This week it was revealed that the iPhone stores users’ locations, and this immediately caused a huge firestorm of commentary by tech geeks, panic among privacy advocates, and delight to data geeks like myself. Even better/worse, it seems that the iPhone caches location traces long-term, possibly back to the date the phone was activated.
I ditched my iPhone this past December (good riddance) in favor of the Droid X (Android). I figured, on such an open source OS, Google must be doing the same thing. After surfing through Hacker News, it turns out I was right.
Compared to the iPhone though, getting the data on an Android phone is not simple.
Once I downloaded the files to my Mac (via scp), I downloaded this handy-dandy parser from packetlss called android-locdump and converted the cache.cell and cache.wifi files into GPX files by passing the --gpx flag. You can also leave off the --gpx flag and parse the output yourself.
Then I used GPSBabel to convert the GPX files to CSV files and loaded them into R. While this was great for a static view, the lack of interactive zooming makes working with this type of data more difficult. I then used some code from the RgoogleMaps package vignette, and adapted for use by Michael Malecki. [Drew Conway has developed stalkR for analyzing iPhone and iPad location data in R.]
library(RgoogleMaps) Df <- read.csv("CSV file", header=FALSE) names(Df) <- c("Latitude", "Longitude", "Key") bb <- qbbox(lat=range(Df$Latitude), lon=range(Df$Longitude)) m <- c(mean(Df$Latitude), mean(Df$Longitude)) zoom <- min(MaxZoom(latrange=bb$latR,lonrange=bb$lonR)) Map <- GetMap.bbox(bb$lonR, bb$latR, zoom=zoom, maptype="mobile", NEWMAP=TRUE, destfile="tempmap.jpg", RETURNIMAGE=TRUE, GRAYSCALE=TRUE) tmp <- PlotOnStaticMap(lat=Df$Latitude, lon=Df$Longitude, cex=.7,pch=20,col="red", MyMap=Map, NEWMAP=FALSE)

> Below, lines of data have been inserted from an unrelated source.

formation of CHCHCHC* and adsorbed atomic carbon from CCHCHCHC* on rhodium (111) precovered with N at an areal density of 4.0 at./nm², lateral cell area: 1.01 nm² by rev-vdW-DF2 (remark: this method missed its lab check on clean surfaces' barriers; the layer rearranges into a higher form than its reference, and a lower one may exist) → Ea,rev (from separately adsorbed products) 0.77 eV
reaction Mo((CH3)3CN)2(N(CH3)2)2* → Mo((CH3)3CN)(N(CH3)2)2* + (CH3)3CN* on Mo(110) precovered with 9.1 O per nm², lateral cell area: 1.75 nm² by rev-vdW-DF2 (remark: this method missed its lab check on clean surfaces' barriers) → Ea,rev (from separately adsorbed products) 2.72 eV, apparent activation energy relative to the gas-phase reactant -2.57 eV
splitting of adsorbed H2 into 2 adsorbed hydrogen atoms on the ruthenium (0001) surface bearing 1.9 acetylacetonate groups per square nanometer, 1.59 nm² cell, acac: acetylacetonate by optB88-vdW//rev-vdW-DF2 (remark: the same calculation in rev-vdW-DF2 missed its lab check on clean surfaces' barriers) → Ea,rev (from separately adsorbed products) 0.78 eV, apparent activation energy relative to the gas-phase reactant -0.27 eV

Computed values

Bi₂ZnFeTe₅ in P1̄, no. 2 by r2SCAN+rVV10 => largest site-resolved magnetic moment 3.09 μB, saturation magnetisation μ_0M_s 0.00 T
KSiB₃ in R3̄m, no. 166 by r2SCAN meta-GGA => volume 13 Å^3/atom
Hg₂SiOF₆ in Fd3̄m, no. 227 by r2SCAN meta-GGA => net spin moment 0.0 μB/atom
InTiO in Cmc2₁, no. 36 by r2SCAN meta-GGA => volume 16 Å^3/atom
Be₁₅Al₄O₂₁ in P31m, no. 157 by HSE06 hybrid DFT => net spin moment 0.0 μB/atom
Ca₂Bi₂(PO₄)₃Cl in P1, no. 1 by r2SCAN+rVV10 => calculated E_g^dir 4.16 eV
NiN₂O₂F₄ in P2₁/c, no. 14 by r2SCAN+rVV10 => formation energy per atom -1.1 eV per atom
VFe(114) slab in I4/mcm, no. 140 by DFT (PBEsol) => specific surface energy 2.6 J m-2
MnRhBi₃ in Cmmm, no. 65 by r2SCAN+rVV10 => density 10.42 g/cm^3, cohesion energy 3.55 eV per atom, electronic density of states at the Fermi level N(E_F) 0.38 per eV per atom
AlPSe₄ in I4̄, no. 82 by r2SCAN meta-GGA => incompressibility 22 GPa
Ba₃RuP₃ in P1, no. 1 by r2SCAN meta-GGA => formation energy per atom -1.1 eV per atom
LiFeSe₂ in P3m1, no. 156 by r2SCAN+rVV10 => calculated E_g^dir 0.72 eV
V₂MoO₇ in P2₁, no. 4 by HSE06+D3 => net spin moment 0.1 μB/atom
Re₃Tc₅OsGe in Amm2, no. 38 by the RPA on the bulk modulus (on r2SCAN's orbitals) => bulk modulus in the random-phase approximation 320 GPa
LaMnF₆ in C2/c, no. 15 by HSE06 hybrid DFT (remark: the magnetic order is undecided) => largest site-resolved magnetic moment 3.27 μB, saturation magnetisation μ_0M_s 0.39 T, energy advantage of parallel spin alignment over the best alternative arrangement 0.0 meV per magnetic atom
Ca₂PbTe₃ in P4/nmm, no. 129 by HSE06, with r2SCAN's spin-orbit correction => calculated absorber band gap in the cell 0.91 eV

The map clusters my activity into a few familiar categories: work, school (Math Sciences Building actually), home, and my parents’. Android also picked up a dinner outing in Santa Monica, and a trip to the Shopzilla office for the Los Angeles Hadoop User Group meetup, but little else.
What I Found
The cache.cell file uses cell tower triangulation to locate the user. In addition to this imprecise measure, the Android’s location tracker has several limitations
I also found that I need to get out more.
Why Would Apple do Such a Thing?
Earlier iPhone models (up to 2010 apparently) used Skyhook for its geo-location database. Skyhook employees basically drive cars wired with WiFi sensors and GPS and does what is called “wardriving.” They drive around cities recording information about the access points it encounters and where it encounters them. When a user logs onto the web via one of those access points, Skyhook customer sites can cross-reference the access point location with its physical location. As of August 2010, Apple dropped Skyhook. Why?
I suspect Apple is using this data to build its own geo-location database, yet there is no evidence that the files on the iPhone are actually being transmitted to Apple. If it is true that the location database is actually transmitted to the user’s computer, it’s possible that Apple uses this data from Safari to enable geo-location features in it.
The investigative side of me says that this could be useful in a missing persons case if the phone is dropped.
Android or iPhone?
Apple and Google pursued different approaches in caching users’ locations. Apple used a standard database file stored on the phone. Although this file is hidden in the phone, it seems to be transmitted to the user’s computer. The user can then open the file and see what Apple is storing about them. Heck, they could even modify it to privatize it. The iPhone updates this information very frequently, and keeps it around for a very long time. The file is there, the user knows it is there, and the user can see what is in the file. Unfortunately, this also means that people will overreact.
Google, on the other hand, hid the file deep in the filesystem such that a terminal connection is necessary to reach it, and “rooting” the phone is necessary to see its content. The user has no idea that this file exists, and cannot see what Google is storing about them. This is a bit shady. On the other hand, the information that Google is collecting is very minimal and has questionable use. Data is not updated often, and is not held on disk for very long. It is also possible to clear at least the WiFi location cache file by turning WiFi off and on.
So, what do you think about all of this?